Work order:
Using the text on an economic management center, answer these questions:
(a) In which period were the infrastructure and investment reform measures introduced?
(b) Who should personally chair the center?
(c) How often would Yudhoyono need to attend decision-making meetings there?

Text section:
┏━━

Many of the policy recommendations have been translated into impressive sets of infrastructure and investment reform measures that were introduced in the first quarter, and another package of reforms in the financial sector is in the pipeline, slated to be launched this month.

The biggest problem lies in the day-to-day management of the policy implementation. What is outstandingly missing is an effective system of fast decision-making to address implementation problems.

Hence, what Yudhoyono urgently needs is an effective economic management center within his executive office that can quickly decide and act firmly with utmost urgency to fix economic problems, remove barriers to reform implementation and coordinate inter-ministerial action.

The center should function like an operation room in a war-like situation, where economic ministers, top bureaucrats, top economists and leaders of business associations discuss and decide on concerted efforts to fix any economic problems.

An effective decision-making and management center would be more capable of setting the right priority for action and building up a favorable public-opinion environment and a national political consensus on the correct sequencing of economic reforms.

Unlike most Cabinet sessions on economic matters at present, which seem more perfunctory than business-like, meetings at the center should run as brainstorming sessions that bring the country's political leadership face-to-face with representatives of the main economic agents, all determined to translate political resolve into real action.

Any economic issues, such as barriers to exports and investment, credit financing for small and medium-size enterprises, port clearance, imports, tax assessment and even such matters as privatization of state companies would be settled quickly at the highest level.

Judging from his managerial capability, Vice President Jusuf Kalla is well positioned and greatly qualified to run such a center, but he is not the right man for the job. Given his business background and the widely diversified business conglomerate his family owns, Kalla would constantly be suspected of potential conflicts of interest.

Therefore it is the President who should personally chair this economic management center, but he should give a full mandate to his chief economic minister Boediono to conduct the daily operation of the center and coordinate inter-ministerial action.

Yudhoyono needs only to attend weekly or monthly decision-making meetings at the center. His personal presence at such meetings would keep all officials on their toes because they would have to be ready with answers to any questions the President or business leaders might ask.

The right management and coordination by chief economic minister Boediono, and the support of business leaders represented in the decision-making process, would create a conducive environment for economic policy implementation.

This kind of decision-making mechanism would make bureaucratic action more important than bureaucratic procedures and rigidities, resolving problems by executive fiat on the spot.

┗━━

Data under study:
┏━━

DFT results

Compound  Space group  Case  Method  Remark  E_B(Zr 3d) − E_B(Zr 3d, perfect crystal) [eV]
monoclinic ZrO2  P21/c  interstitial C, charge +2, atom: Zr with 7 O at 2.03 to 2.28 Å and 1 C at 2.64 Å, 2.6 Å from the defect  PBEsol ΔSCF on r²SCAN geometries  such values missed their lab check, which had only other elements  0.61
{"formula": "PrLa₄N₅", "sg": "Immm", "xc": "r2SCAN meta-GGA", "conduction-band effective mass [m_0]": 0.22}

Simulation summary

formula  space group  theory  remark  formation energy from the elements [eV per atom]
KScSeTe  R3m  AM05  doubtful: it includes the strain energy of another functional's geometry  -1.5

r²SCAN+U run on AgCoF5 (C2/m) finished: atomic volume = 14.2 A^3/atom; vs experimental value: AgCoF5 (C2/c): volume = 13.41 Å³/atom (293 K, diffraction)
r²SCAN run on RuAuCd2H2 (P4/mmm) finished: shear modulus = 42 GPa, modulus of elasticity = 112 GPa
r²SCAN run on Zn2Te3O8 (C2/c) finished: mass density = 5.54 g/cc, E_compound − E_competing phases = -15 meV atom⁻¹, energy of cohesion = 3.78 eV/atom
r²SCAN run on TlAu(CN)2 (R-3m) finished: atomic volume = 23.1 A^3/atom
r²SCAN run on BaCaTc2O6 (P-62c) finished: magnetic moment = 0.00 μB per atom
HSE06 run on NaAl(SO4)2 (sodium aluminum sulfate) (C2/m) finished: magnetic moment = 0.00 μB per atom
r²SCAN run on NaPb2CoO6 (P6_3/mcm) finished: theoretical lowest direct bandgap = 1.40 eV
r²SCAN run on EuCu2Sb2 (P4/nmm) finished: theoretical bandgap energy = 0.00 eV
r²SCAN+U run on V2O(PO4) (I4_1/amd) finished: mass density = 3.92 g/cc, E_compound − E_competing phases = -39 meV atom⁻¹, electronic DOS g(EF) = 0.06 per eV per atom
r²SCAN+U run on CoFe2TiO6 (R3) finished: largest local moment = 3.95 μB, saturation magnetic polarisation Js = 0.80 T, energy by which FM order is favored over the best competing order = -65 meV per magnetic atom
r²SCAN run on Ra2LaBiO6 (I4/m) finished: atomic volume = 17.6 A^3/atom
r²SCAN run on Cs3TlF6 (P2_1/c) finished: atomic volume = 23.6 A^3/atom; vs experimental value: Cs3TlF6 (I4/mmm): volume = 22.22 Å³/atom (diffraction)
r²SCAN run on TiNi6B3 (P63mc) finished: E_form = -0.34 eV/atom
r²SCAN+U run on NiMn2Cl6 (Pnnm) finished: magnetic moment = 0.00 μB per atom
r²SCAN run on Eu2PBr (R-3m) finished: atomic volume = 29.1 A^3/atom; vs experimental value: volume = 30.39 Å³/atom (diffraction)
r²SCAN run on Mg2PdP (F-43m) finished: mass density = 4.68 g/cc, energy of cohesion = 2.93 eV/atom, electronic DOS g(EF) = 0.63 per eV per atom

DFT results

Task: estimate the PBEsol ΔSCF on r2SCAN+rVV10 geometries result for a C atom (in C2H4O; bonded to H, O and C, and to O of the surface) of reacted MeCHO (inserted into a surface Si-O bond) on surface of dried amorphous SiO2, with exposed Si atoms under strain and 1.4 free OH per square nanometre (surface coverage 0.69 nm⁻²) (remark: not checked against measurements; one small patch, and a learned potential made the glass; the surface is metastable, as it has a lower form; other products may be lower).
Answer: core-level C 1s binding-energy shift (relative to C bonded to H, O and C in gaseous MeCHO) -0.17 eV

┗━━

Task answer:
(a) In the first quarter.
(b) The President.
(c) Weekly or monthly.